Social networking’s gold rush

Business Week has an article from a couple of days ago about the masses of investment money being poured into social networking systems in the wake of Myspace’s sale (and we all know what I think about that). A piece of Facebook costs a mean $25 million; Bebo (which for me is indistinguishable from Myspace) recently raised $15 million in investment.

What’s the purpose of all these sites springing up? This just about covers it:

“We think Facebook has a unique opportunity to reach a crucial demographic at a key point in their lives.
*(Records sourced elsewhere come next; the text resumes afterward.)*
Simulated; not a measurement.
{"material": "TiNi₂Ga on Ge(001)", "family": "metallic compounds on silicon and germanium", "design": {"semiconductor": "Ge", "face": "(001)", "contact": "TiNi2Ga"}, "name": "TiNi₂Ga on Ge(001)", "semiconductor": "Ge", "semiconductor_face": "(001)", "contact": "TiNi2Ga", "contact_structure": "relaxed from COD 1522461", "contact_space_group": "Fm-3m", "spin": "none, so any magnetic order is left out", "terminating_element": null, "segregated_element": null, "method": "Periodic cells of alternating semiconductor and contact, each with two interfaces and its own orientation of the contact, which takes the strain. The learned potential PET-MAD chose each cell's endings and arrangement. Our DFT code then relaxed all but the semiconductor's middle in r²SCAN (PAW, 480 eV). A barrier joins r²SCAN's Fermi level to the bulk's HSE06 band edges through the electrostatic potential in that middle, with spin–orbit coupling in the valence edge. It and the interface energy are means of the cell's two interfaces. The interface energy is against the bulk semiconductor and the strained contact, whose strain energy is the learned potential's, at the chemical potentials given, which are in the middle of any range that is left free, and against the pure element for any added atoms. That with no reservoir has each cell at the potentials that favour it least, of those that the two crystals allow. A relaxation has settled once its forces are under 0.12 eV/Å and the next step promises under 0.03 eV, or once they are under 0.35 eV/Å and two steps have gained under 0.03 eV.", "check_against_measurements": {"summary": "This method failed its comparison with measurements on such contacts. Against published barriers of 12 compound contacts on Si and Ge, half of them sputtered nitrides and most with one reading, it was 0.30 eV off (root mean square). The difference between two contacts was 0.36 eV off, which is worse than the 0.26 eV of predicting none, and had the right sign in only 7 of 18 pairs that differ by 0.2 eV or more. Three of the nitrides, including the worst miss, had an amorphous layer at the interface, which the calculation lacks, but it fails without them too. SiGe and interface energies are unchecked. So these values are this method's, and aren't known to be a real contact's.", "properties": {}}, "known_limit": "In the comparison with measurements, six of the seven contacts on Ge whose electron barriers were calculated under 0.35 eV measure 0.49 to 0.60 eV. So a low calculated electron barrier on Ge, or a high one for holes, is probably not a real contact's.", "notes": ["every interface is clean and at 0 K; the search lets the outer 3 to 4 Å of each crystal mix, which for a reactive metal can take up most or all of the contact, as that may be only 11 Å thick", "the search is short and can miss the lowest arrangement, and the barriers have no image lowering or band bending", "the k-mesh is shifted to leave out the zone's centre, so states at a band's very edge aren't sampled; a negative barrier means that the Fermi level lies in the band, and its size is rough", "VASP supplied the band edges' small steps from the k-mesh to the true extrema, and the spin–orbit shift"], "caution": "Some of these results are doubtful; see the notes after them.", "electron_barrier_eV": 0.3, "hole_barrier_eV": 0.35, "hse06_band_gap_eV": 0.65, "interface_energy_J_per_m2": 0.82, "interface_energy_with_no_reservoir_J_per_m2": 0.99, "values_are": "means over the cells", "cells_without_a_result": 0, "barrier_standard_error_eV": 0.13, "barrier_standard_error_is": "from these cells' scatter", "chemical_potentials_against_the_elements_eV": {"Ge": 0.0, "Ti": -0.75, "Ni": -0.37, "Ga": -0.75}, "cells": [{"contact_face": "(100)", "contact_strains_percent": [-2.7, -2.7], "area_angstrom2": 64.4, "formula": "Ga16Ge64Ni40Ti20", "electron_barrier_eV": 0.13, "hole_barrier_eV": 0.52, "interface_energy_J_per_m2": 0.72, "rough_electron_barriers_at_the_semiconductors_upper_and_lower_faces_from_the_field_in_its_middle_eV": [0.22, 0.04], "k_mesh": [4, 4, 1], "largest_force_eV_per_angstrom": 0.073, "relaxation_settled": true, "thickest_mixed_layer_angstrom": 0.2, "contact_atoms": 76, "contact_atoms_over_3.6_angstrom_from_the_semiconductors": 48, "structure_from_the_learned_potential": {"lattice_angstrom": [[8.027, 0.0, 0.0], [0.0, 8.027, 0.0], [-0.02, 2.003, 36.785]], "species": ["Ni", "Ni", "Ni", "Ni", "Ni", "Ni", "Ni", "Ni", "Ga", "Ga", "Ti", "Ti", "Ti", "Ti", "Ga", "Ga", "Ni", "Ni", "Ni", "Ni", "Ni", "Ni", "Ni", "Ni", "Ge", "Ge", "Ge", "Ge", "Ti", "Ti", "Ge", "Ge", "Ge", "Ge", "Ge", "Ge", "Ge", "Ge", "Ge", "Ge", "Ge", "Ge", "Ge", "Ge", "Ge", "Ge", "Ge", "Ge", "Ge", "Ge", "Ge", "Ge", "Ge", "Ge", "Ge", "Ge", "Ge", "Ge", "Ge", "Ge", "Ge", "Ge", "Ge", "Ge", "Ge", "Ge", "Ge", "Ge", "Ge", "Ge", "Ge", "Ge", "Ge", "Ge", "Ge", "Ge", "Ge", "Ge", "Ge", "Ge", "Ge", "Ge", "Ge", "Ge", "Ge", "Ge", "Ti", "Ge", "Ge", "Ge", "Ge", "Ti", "Ni", "Ni", "Ni", "Ni", "Ni", "Ni", "Ni", "Ni", "Ti", "Ti", "Ti", "Ti", "Ga", "Ga", "Ga", "Ga", "Ni", "Ni", "Ni", "Ni", "Ni", "Ni", "Ni", "Ni", "Ga", "Ga", "Ga", "Ga", "Ti", "Ti", "Ti", "Ti", "Ni", "Ni", "Ni", "Ni", "Ni", "Ni", "Ni", "Ni", "Ga", "Ga", "Ga", "Ga", "Ti", "Ti", "Ti", "Ti"], "cartesian_positions_angstrom": [[2.02, 3.993, -14.687], [6.026, 4.0, -14.677], [4.027, 2.038, -14.582], [8.026, 2.033, -14.586], [4.034, 5.968, -14.592], [8.019, 5.974, -14.596], [6.029, 8.024, -14.544], [2.012, 8.031, -14.559], [4.018, 8.015, -13.136], [8.035, 8.015, -13.132], [6.026, 5.942, -13.082], [2.011, 5.942, -13.089], [2.012, 2.067, -13.082], [6.026, 2.067, -13.078], [8.036, 4.004, -13.026], [4.02, 4.004, -13.016], [2.015, 8.016, -11.757], [6.025, 8.017, -11.752], [4.015, 6.048, -11.546], [8.03, 6.042, -11.544], [4.019, 1.962, -11.54], [8.033, 1.966, -11.538], [6.043, 4.007, -11.44], [2.016, 4.008, -11.447], [2.012, 6.057, -10.194], [6.026, 1.956, -10.19], [6.023, 6.058, -10.192], [2.014, 1.957, -10.192], [8.031, 8.019, -10.062], [4.017, 8.019, -10.06], [6.024, 4.009, -8.718], [2.012, 4.009, -8.718], [6.029, 8.03, -8.37], [2.014, 8.03, -8.37], [8.031, 4.015, -7.273], [4.018, 4.014, -7.271], [4.023, 0.002, -6.929], [8.037, 0.002, -6.929], [4.014, 5.922, -5.691], [4.014, 2.109, -5.69], [0.001, 5.922, -5.691], [0.001, 2.11, -5.69], [6.02, 2.007, -4.257], [6.02, 6.02, -4.257], [2.007, 2.007, -4.257], [2.007, 6.02, -4.257], [6.02, 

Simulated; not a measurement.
{"formula": "YRhInGa4", "space_group": "P4/mmm", "property": "electric field gradients and quadrupole couplings", "method": {"name": "r²SCAN", "program": "dft", "known_error": "In our tests on 74 crystals, 83 quadrupole couplings of various elements lay typically 10% from the measured ones, and within 25% four times in five, though small ones can be far off."}, "notes": ["The gradients are for atoms at rest. Vzz is the tensor's principal value of largest size. A coupling is the size of eQVzz/h, for the isotope's tabulated quadrupole moment Q (Stone, IAEA, INDC(NDS)-0833, 2021).", "Spin–orbit coupling is left out, which can move the gradients at and beside In. In our tests it moved some heavy elements' by next to nothing, and Bi's in Bi₂Se₃ by over half."], "caution": "Some of these results are doubtful; see the notes after them.", "values": {"sites": {"Y": {"Vzz_1e21_V_per_m2": -2.61, "asymmetry": 0.0}, "Rh": {"Vzz_1e21_V_per_m2": -0.77, "asymmetry": 0.0}, "In": {"Vzz_1e21_V_per_m2": 6.3, "asymmetry": 0.0, "isotope": "115In", "quadrupole_coupling_size_MHz": 118, "highest_NQR_line_MHz": 19.6}, "Ga": {"Vzz_1e21_V_per_m2": 13.4, "asymmetry": 0.36, "Vzz_axis": "at right angles to c", "isotope": "69Ga", "quadrupole_coupling_size_MHz": 55.3, "highest_NQR_line_MHz": 28.3}}}, "structure": {"cell": {"a": 4.398, "c": 6.83}, "sites": [["Y", "1a", 0, 0, 0], ["Rh", "1b", 0, 0, 0.5], ["In", "1c", 0.5, 0.5, 0], ["Ga", "4i", 0, 0.5, 0.3089]], "relaxed_in": "r²SCAN", "starting_structure": "a calculated one from the Open Quantum Materials Database"}, "ground_state": {"method": "r²SCAN", "program": "dft", "energy_above_hull_meV_per_atom": 27, "magnetic_order": "none"}, "notes_on_the_results": {"notes": ["By Löwdin's projections, Ga's p orbital along the axis of Vzz holds 0.50 electrons, and the two across it 0.76 each on average. These counts move charge from anions to cations, so they compare only between sites with like neighbours, and to about 0.03 electron. In our tests such counts followed large changes of a gradient, but not always those of about 10%.", "At Y, Rh and In, a coarser mesh of k-points may change the gradient by up to a quarter, or by 0.04 × 10²¹ V/m² where it is small."]}, "run_times": {"this_property": ["r²SCAN single point with electric field gradients (7 atoms, 3,042 k-points): 14 s on 16 vCPUs (AMD EPYC).", "r²SCAN single point with electric field gradients (7 atoms, 1,400 k-points): 26 s on 4 vCPUs (AMD EPYC).", "r²SCAN single point (7 atoms, 640 k-points): 18 s on 4 vCPUs (AMD EPYC).", "Together these used 6.7 vCPU-minutes."]}}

0.7321, 0.8276, 0.9118], ["O", 0.0406, 0.0356, 0.7225], ["O", 0.469, 0.6278, 0.7917], ["O", 0.5279, 0.3501, 0.6668], ["O", 0.0009, 0.4795, 0.6244], ["O", 0.5377, 0.509, 0.9043], ["O", 0.9668, 0.0163, 0.828], ["O", 0.3503, 0.6807, 0.9639], ["Sn", 0.0379, 0.8417, 0.7447], ["Sn", 0.1424, 0.1903, 0.8143], ["O", 0.6113, 0.4003, 0.8044], ["Sn", 0.8501, 0.8606, 0.6454], ["O", 0.903, 0.8765, 0.7671], ["Sn", 0.7634, 0.531, 0.8295], ["Sn", 0.0257, 0.1721, 0.6907], ["O", 0.46, 0.9956, 0.7909], ["Sn", 0.5657, 0.6744, 0.9322], ["O", 0.4214, 0.7129, 0.9126], ["O", 0.9963, 0.0234, 0.9608], ["O", 0.0121, 0.3372, 0.6711], ["O", 0.7015, 0.6917, 0.669], ["O", 0.7141, 0.8707, 0.7202], ["Sn", 0.348, 0.3585, 0.8809], ["O", 0.502, 0.3454, 0.8612], ["O", 0.2745, 0.1122, 0.8057], ["Mg", 0.4428, 0.2648, 0.8242], ["Sn", 0.7977, 0.8734, 0.8074], ["Sn", 0.3511, 0.0079, 0.7135], ["O", 0.3132, 0.2063, 0.9112], ["O", 0.3482, 0.6773, 0.6244], ["O", 0.8296, 0.1573, 0.9627], ["O", 0.6739, 0.8255, 0.624], ["O", 0.3536, 0.1886, 0.7102], ["O", 0.251, 0.0151, 0.7508], ["Sn", 0.5366, 0.5018, 0.7807], ["Sn", 0.7878, 0.291, 0.9412], ["Sn", 0.5144, 0.671, 0.6501], ["O", 0.6558, 0.8896, 0.8301], ["O", 0.7469, 0.1295, 0.9144], ["O", 0.0959, 0.7766, 0.7777], ["Sn", 0.2616, 0.9318, 0.7958], ["Sn", 0.8814, 0.0291, 0.7486], ["Mg", 0.5163, 0.1734, 0.6477], ["O", 0.8537, 0.512, 0.6691], ["O", 0.8507, 0.6682, 0.9596], ["O", 0.4618, 0.9931, 0.9597], ["O", 0.2442, 0.659, 0.8096], ["O", 0.1841, 0.3586, 0.6212], ["O", 0.5333, 0.05, 0.8514], ["O", 0.355, 0.9611, 0.9104], ["O", 0.8314, 0.4663, 0.9169], ["Sn", 0.6893, 0.51, 0.6471], ["Sn", 0.3286, 0.8053, 0.9382], ["O", 0.6874, 0.3437, 0.6251], ["O", 0.1928, 0.857, 0.6237], ["Sn", 0.6896, 0.677, 0.7179], ["O", 0.3378, 0.508, 0.6661], ["O", 0.7921, 0.6117, 0.8667], ["O", 0.6659, 0.8487, 0.9619], ["O", 0.9958, 0.1021, 0.9108], ["Sn", 0.1674, 0.488, 0.6462], ["O", 0.3007, 0.148, 0.9622], ["Sn", 0.3713, 0.3574, 0.6878], ["Sn", 0.0181, 0.6956, 0.6831], ["Sn", 0.8416, 0.3104, 0.6479], ["Sn", 0.4336, 0.1375, 0.9348], ["O", 0.1454, 0.6468, 0.918], ["O", 0.9425, 0.537, 0.8201], ["O", 0.6804, 0.1688, 0.6712], ["O", 0.3428, 0.3665, 0.8107], ["O", 0.0189, 0.8624, 0.6657], ["O", 0.0809, 0.1676, 0.7713], ["Sn", 0.6874, 0.164, 0.8775], ["Sn", 0.1861, 0.0251, 0.6447], ["O", 0.6225, 0.2806, 0.9608], ["O", 0.8334, 0.6788, 0.6236], ["O", 0.494, 0.0033, 0.6238], ["O", 0.9515, 0.4553, 0.9631], ["O", 0.0133, 0.9962, 0.6215], ["O", 0.5354, 0.5305, 0.6245], ["Sn", 0.6266, 0.0327, 0.8122], ["O", 0.7555, 0.3536, 0.8595], ["O", 0.1608, 0.8208, 0.7129], ["O", 0.59, 0.2407, 0.9055], ["O", 0.167, 0.3352, 0.9626], ["O", 0.0955, 0.3508, 0.8165], ["O", 0.1777, 0.6703, 0.6662], ["O", 0.7532, 0.9934, 0.7803], ["O", 0.4146, 0.3519, 0.7551], ["Sn", 0.3488, 0.8444, 0.6465], ["O", 0.8337, 0.1705, 0.6221], ["O", 0.5092, 0.8337, 0.6694], ["O", 0.1998, 0.8739, 0.8358], ["O", 0.8937, 0.7091, 0.7148], ["O", 0.066, 0.4903, 0.8628], ["O", 0.3511, 0.1628, 0.623], ["Sn", 0.31, 0.5285, 0.8182], ["O", 0.8616, 0.1759, 0.8607], ["Sn", 0.2418, 0.5705, 0.8908], ["Sn", 0.2352, 0.1992, 0.7443], ["Sn", 0.1618, 0.1972, 0.9376], ["O", 0.7427, 0.6767, 0.8095], ["O", 0.3394, 0.0004, 0.6695], ["Sn", 0.1297, 0.6686, 0.8396], ["O", 0.5194, 0.5297, 0.9604], ["O", 0.8622, 0.1457, 0.7173], ["O", 0.7688, 0.2303, 0.8088], ["O", 0.5064, 0.5438, 0.7037], ["O", 0.2797, 0.7392, 0.8686], ["O", 0.5187, 0.9953, 0.7174], ["O", 0.1561, 0.7967, 0.9605], ["Mg", 0.3473, 0.9339, 0.8693], ["Sn", 0.6702, 0.446, 0.8902], ["O", 0.185, 0.2085, 0.8568], ["Sn", 0.9853, 0.6275, 0.9416], ["Sn", 0.8255, 0.9943, 0.9368], ["O", 0.3492, 0.5259, 0.8593], ["O", 0.6896, 0.6026, 0.754], ["O", 0.8505, 0.0098, 0.6708], ["O", 0.2209, 0.3919, 0.9061]]}, "definitions": "The barrier for holes is the channel's valence edge less the insulator's, and that for electrons is the insulator's conduction edge less the channel's. By our own rule, the glass's valence edge passes over one filled level for every 20 anions, which in oxides usually puts it 0.2 to 0.7 eV under the highest, and with nitrogen can put it further. Its conduction edge passes over up to as many empty levels that are spread over fewer than ten atoms.", "run_times": ["r²SCAN and HSE06 on the channel's crystal (4 atoms): 11 s on 16 vCPUs (Intel Xeon).", "melt, quench and vibrations of the glass with PET-MAD, 6 runs (113 atoms): 1,860 to 3,031 s each on 4 vCPUs (AMD EPYC).", "r²SCAN relaxation of the glass in the DFT code, 5 runs (113 atoms): 324 to 1,145 s each on 16 vCPUs (Intel Xeon).", "levels of the glass in the DFT code, once with HSE06 and twice with dielectric-dependent PBE0, 5 runs (113 atoms): 511 to 1,048 s each on 16 vCPUs (Intel Xeon).", "r²SCAN relaxation of the glass in the DFT code, with no result: 767 s on 16 vCPUs (Intel Xeon).", "melt and quench of the insulator on the channel with PET-MAD, 10 runs (293 atoms): 598 to 2,781 s each on 16 vCPUs (AMD EPYC, Intel Xeon).", "r²SCAN relaxation of the stack in the DFT code, 10 runs (383 atoms): 411 to 1,651 s each on 16 vCPUs (Intel Xeon)."]}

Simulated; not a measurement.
{"film": "amorphous InGaZnO₄", "guest": "Sr", "charge": "+2", "method": "Plane-wave PAW DFT in our DFT code, at Γ, in fixed periodic cells with one added atom of the guest. Many starts were proposed by a learned potential, and r²SCAN found every structure here, with a cutoff of 330 eV, coarse grids and a held total spin. Energies are single points at those structures, with a free spin and the program's search for lower electronic states, in r²SCAN, r²SCAN+rVV10 and PBEsol at 570 eV, and in HSE06 and DD-PBE0 at 510 eV. (The cutoffs are smooth, and the program's warnings quote their upper ends, 10% higher.) Another method may prefer another site, spin or path than r²SCAN's. DD-PBE0 is PBE0 with 1/ε∞ of exact exchange, here 0.25. A full shell with a wide gap was tested for a magnetic state only in r²SCAN. There is no spin–orbit coupling, and no thermal or zero-point term. A cell's highest filled and lowest empty Kohn–Sham levels are given where they lie at the guest, shifted for its images, which can put them outside the gap.", "cells": "The film is modelled by 6 periodic cells, with no surface, which were chosen from 8 for a low energy, a wide gap and few dangling bonds. First the learned potential PET-MAD-S 1.6 quenched them from the melt at about 60 K/ps, with springs to keep hot anions from pairing. r²SCAN, in an earlier build of our DFT code, then aged each by keeping whichever of over 100 local disturbances lowered it, and r²SCAN+rVV10 relaxed it to zero stress. This record uses 3 of them.", "check_against_measurements": "This film and charge haven't been checked. In the method's main check, which it missed, singly charged ions' barriers in SiO₂ and As₂Se₃ were about a quarter too low. Six looser comparisons were from 56% too low to 31% too high, and four disputed or doubtful measurements were missed by factors of 2 to 9.", "known_errors": "Cells' barriers scatter by a median 21% of their mean. A missed chain leaves a barrier too high, and a missed site too low. Searched twice as hard from another seed, 11 barriers under 2.8 eV moved by a mean of 7% (37% at worst). Higher ones are usually too high: 11 moved by a mean of 12% (39% at worst), mostly downwards. The RPA, at r²SCAN's structures, differed from 113 full shells' barriers by a mean of 4%, and VASP's r²SCAN from 14 barriers by 1%. In cells four times as large, 9 barriers at charge +1 moved by a mean of 1.4%, and 3 other saddles weren't found again. Real films have rarer and deeper traps, and other defects, than a few small cells do.", "film_alone": {"atoms_in_a_cell": {"Ga": 15, "In": 15, "O": 60, "Zn": 15}, "density_g_per_cm3": 6.12, "r²SCAN_permittivity_at_Γ_as_a_median_of_three_cells":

And when a site has this much scale and brand recognition, advertisers will come,” said David Sze, a general partner at Greylock.

It’s still all about networking as a delivery mechanism for advertising.

The more fiscally minded of you might be wondering how to invest in Elgg, which is the only fully-featured standalone social networking system that you can install on your own servers (and one that more and more universities and businesses alike are turning to). The answer is this: join the development community (don’t worry, there’s no buy-in to join the table). Lend your ideas and your talent, because we’re building a system for the community, and the whole community should benefit.

We could have plastered with ads, kept the software closed, sold it on a per-head basis and harnessed it for market research; we would have made a fortune. But we didn’t, and for this reason, which we’ve repeated over and over again: your eportfolio is your digital identity, under your control. Your installation is your learning landscape system, under your control and featured to your specifications. Pick it up, do what you like with it; it’s as simple as that.